A STRESSED ENVIRONMENT AND THE WAVERING NZ DOLLAR
August 23, 2010
From an environmental point of view profit margins on the average sheep and beef farm should be raising an eyebrow or two in government.
The messengers relate and extol the quantum of food exported and hail this statistic for all to see as a sign that all is well.
All is not well! EW councillors have been shown the increasing intensification with heavier stock, which is being grazed on class 6, 7 & 8 land west of the Waipa River. This steeper land was once the domain of sheep, a somewhat lighter animal.
I’m going to sheet this land use change back to one continuing uncontrollable event, our wildly fluctuating dollar.

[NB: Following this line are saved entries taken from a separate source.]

How well do first-principles methods describe chalcopyrite AgInTe2?

Longitudinal speed of sound. Calculations give 3.081 km/s with PET-MAD-S 1.6+D3(BJ) (machine-learned potential), 2.95 km/s with SevenNet-l3i5+D3(BJ) (machine-learned potential), 3.277 km/s with SOGGA, 3.003 km/s with SevenNet-l3i5 (machine-learned potential), 3.331 km/s with PET-OMAD-S+D3(BJ) (machine-learned potential), 3.258 km/s with DFT-PBEsol, 3.033 km/s with PET-OMat-S (machine-learned potential), 3.068 km/s with PET-MAD-S 1.6 (machine-learned potential), 3.235 km/s with WC, 3.427 km/s with DFT (LDA), 3.25 km/s with r²SCAN+D3(BJ), 3.104 km/s with DFT-PBE, 3.228 km/s with DFT-r2SCAN and 3.25 km/s with r²SCAN+rVV10. Measurements give 3.125 km/s (polycrystal, 295 K, ultrasonic pulse-echo).

Band gap. Calculations give 0.34 eV with OFR2, 0.00 eV with DFT (LDA), 0.81 eV with HSE06, changed by as much as spin-orbit coupling changes the semilocal one, on the r²SCAN+rVV10 structure, 0.07 eV with DFT-PBEsol, 0.54 eV with DFT-r2SCAN, 0.59 eV with r²SCAN+D3, 0.90 eV with GW (G0W0 from r²SCAN), 0.98 eV with DFT-HSE06, 0.75 eV with HSE06, corrected for spin-orbit coupling, 0.16 eV with AM05, 0.18 eV with PBEsol+D3, 0.93 eV with mBJ, 0.56 eV with r²SCAN+rVV10 and 0.61 eV with EV93. Measurements give 0.96 eV, 1.0 eV and 1.03 eV.

Debye temperature. Calculations give 158 K with r²SCAN+rVV10, 161.5 K with SOGGA, 150.9 K with PET-OMat-S (machine-learned potential), 137 K with PET-MAD-S 1.6+D3(BJ) (machine-learned potential), 161.6 K with DFT-r2SCAN, 162 K with DFT-PBEsol, 170.1 K with PET-OMAD-S (machine-learned potential), 164.8 K with DFT (LDA), 157.2 K with DFT-PBE, 162.5 K with PET-OMAD-S+D3(BJ) (machine-learned potential), 148.3 K with SevenNet-l3i5 (machine-learned potential), 155.6 K with WC, 132.6 K with SevenNet-l3i5+D3(BJ) (machine-learned potential) and 141.1 K with PET-MAD-S 1.6 (machine-learned potential). Measurements give 156 K (calorimetric, low-temperature heat capacity) and 155.9 K (extrapolated to 0 K).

C14H18N4O4S2 (P-1): theory against experiment

Volume
- measured: 10.50 Å³/atom (129 K, diffraction)
- calculated, r2SCAN+rVV10: 10.02 Å³/atom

C5H9NS2 (P-1): theory against experiment

Volume
- calculated, r2SCAN+rVV10: 10.1 Å³/atom
- expt.: 10.80 Å³/atom (293 K, diffraction)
How well do first-principles methods describe LuNi2B2C (I4/mmm)?

Plasma energy: calculated: DFT (r2SCAN) 4.8 eV; DFT (PBE) 4.647 eV; DFT (PBEsol) 4.683 eV | lab: 4 eV (quoted from Bommeli et al. 1997)
C44: calculated: DFT (PBEsol) 59 GPa; MS2 64.4 GPa; PBE0 67.4 GPa; revPBE 54.4 GPa; DFT (PBE) 56.3 GPa; DFT-LDA 61.7 GPa; BEEF-vdW 53.2 GPa; hybrid DFT (HSE06) 65.1 GPa; LAK 62.8 GPa; RPBE 53.8 GPa; DFT (r2SCAN) 61.8 GPa; optB88-vdW 55.4 GPa; rVV10 53.9 GPa; vdW-DF2 48.2 GPa | lab: 59.7 GPa (77 K, ultrasonic phase method)
Band gap: calculated: DFT-LDA 0.00 eV; hybrid DFT (HSE06) 0.00 eV; PBE+SOC 0.00 eV; DFT (r2SCAN) 0.00 eV; rSCAN 0.00 eV; optB88-vdW 0.00 eV; PW91 0.00 eV; WC 0.00 eV; DFT (PBEsol) 0.00 eV; PBEsol+DMFT 0.00 eV; AM05 0.00 eV; SCAN+rVV10 0.00 eV; MS2 0.00 eV; DFT (PBE) 0.00 eV | lab: 0 eV (a metal, no gap)
C33: calculated: r²SCAN+D3 343 GPa; RPBE 296 GPa; DFT-LDA 347 GPa; LAK 336 GPa; DFT (PBE) 310 GPa; optB86b-vdW 314 GPa; PBE0 277 GPa; hybrid DFT (HSE06) 283 GPa; vdW-DF-cx 320 GPa; BEEF-vdW 297 GPa; AM05 327 GPa; DFT (r2SCAN) 337 GPa; B3LYP 262 GPa; DFT (PBEsol) 325.1 GPa | lab: 306.8 GPa (77 K, ultrasonic phase method)
Lattice constant c: calculated: B3LYP 10.42 Å; PBE0 10.33 Å; PBE+D3 10.47 Å; vdW-DF-cx 10.51 Å; r²SCAN+D3 10.51 Å; hybrid DFT (HSE06) 10.38 Å; DFT (PBEsol) 10.47 Å; DFT-LDA 10.38 Å; DFT (PBE) 10.56 Å; revPBE+D3 10.45 Å; HSE06+D3 10.27 Å; r²SCAN+D4 10.52 Å; vdW-DF3-opt2 10.51 Å; DFT (r2SCAN) 10.54 Å | lab: 10.629 Å (298 K)
Lattice constant a: calculated: hybrid DFT (HSE06) 3.467 Å; PBE0 3.471 Å; DFT (PBE) 3.472 Å; DFT-LDA 3.402 Å; LAK 3.476 Å; optB86b-vdW 3.453 Å; AM05 3.429 Å; RPBE 3.498 Å; r²SCAN0 3.452 Å; DFT (r2SCAN) 3.439 Å; optB88-vdW 3.47 Å; r²SCANh 3.446 Å; DFT (PBEsol) 3.431 Å; MS2 3.437 Å | lab: 3.472 Å (298 K); 3.464 Å (diffraction); 3.462 Å (298 K); 3.463 Å (298 K)
C12: calculated: RPBE 146 GPa; LAK 179 GPa; DFT-LDA 192 GPa; r²SCAN+D3 180 GPa; DFT (r2SCAN) 173 GPa; DFT (PBEsol) 172.1 GPa; MS2 182 GPa; revPBE 149 GPa; vdW-DF-cx 174 GPa; B3LYP 136 GPa; vdW-DF3-opt2 169 GPa; DFT (PBE) 158 GPa; PBE0 158 GPa; hybrid DFT (HSE06) 158 GPa | lab: 163.4 GPa (77 K, ultrasonic phase method)
C11: calculated: DFT-LDA 317 GPa; PBE0 289 GPa; LAK 292 GPa; r²SCANh 302 GPa; RPBE 263 GPa; DFT (r2SCAN) 305 GPa; hybrid DFT (HSE06) 288 GPa; B3LYP 271 GPa; DFT (PBEsol) 299 GPa; vdW-DF3-opt2 285 GPa; revPBE 267 GPa; r²SCAN+D4 311 GPa; revPBE+D3 292 GPa; DFT (PBE) 278 GPa | lab: 293.9 GPa (77 K, ultrasonic phase method)
Debye temperature: calculated: hybrid DFT (HSE06) 454 K; BEEF-vdW 436 K; DFT (r2SCAN) 469 K; DFT-LDA 462 K; DFT (PBEsol) 455 K; r²SCAN+rVV10 470 K; vdW-DF-cx 448 K; revPBE 440 K; PBE0 450 K; DFT (PBE) 446 K; BLYP 427 K; vdW-DF3-opt2 447 K; r²SCAN+D4 472 K; rev-vdW-DF2 446 K | lab: 360 K (calorimetric, specific heat); 409 K (single crystal, 77 K, from elastic constants, from ultrasonic single-crystal elastic constants)
Resistivity at 300 K: calculated: DFT (r2SCAN) 41 μΩ cm; the Boltzmann equation for a metal (on r²SCAN's electron-phonon coupling, with PBEsol's spin-orbit correction) 44.34 μΩ cm; DFT (PBEsol) 39.12 μΩ cm | lab: 36 μΩ cm (single crystal, 300 K, dc transport)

Benchmark for stibivanite (VSb2O5) (C2/c)

### Volume
| source | value | notes |
|---|---|---|
| r2SCAN+U | 15.14 Å³/atom | calculated |
| r2SCAN+U+rVV10 | 14.38 Å³/atom | calculated |
| r²SCAN | 15.12 Å³/atom | calculated |
| lab | 14.76 Å³/atom | diffraction |

### Density
| source | value | notes |
|---|---|---|
| r²SCAN | 5.14 g/cm³ | calculated |
| r2SCAN+U+rVV10 | 5.4 g/cm³ | calculated |
| r2SCAN+U | 5.13 g/cm³ | calculated |
| lab | 5.26 g/cm³ | stibivanite-2M, calculated from X-ray cell |
| lab | 5.12 g/cm³ | stibivanite |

Cs3BP2 (C2/c): theory against experiment

Volume. Calculations give 37.31 Å³/atom with DFT-r2SCAN, 38.27 Å³/atom with PET-OMat-S (machine-learned potential), 38.02 Å³/atom with DFT-PBE, 36.02 Å³/atom with r²SCAN+rVV10, 34.53 Å³/atom with HSE06+D3, 35.28 Å³/atom with DFT-PBEsol and 35.52 Å³/atom with HSEsol. Experiment gives 36.78 Å³/atom (diffraction).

Our profit margins are deplorable, so what is the farmer expected to do but increase their risk by taking on animals that will give them a greater return. MAF figures show an average meat & Wool farmer’s cash surplus is a miserly $6900, not quite the return anyone should expect on a $2m property.
Once this farmer has had his day, which is nigh, I doubt that too many folk will be willing to take on the mantle of a mortgage and the risk of carrying stock through one rotation and end up with less equity than you started with.
Don’t just look at the big picture, the profit margins from any ones point of view is unsustainable and is putting the many links in our economy at risk, not to mention putting our environment under increasing stress.
Our anchor, the producer, finds his whole environment is under stress and, unless this is addressed, then our dreams of living in a first world economy will just float away.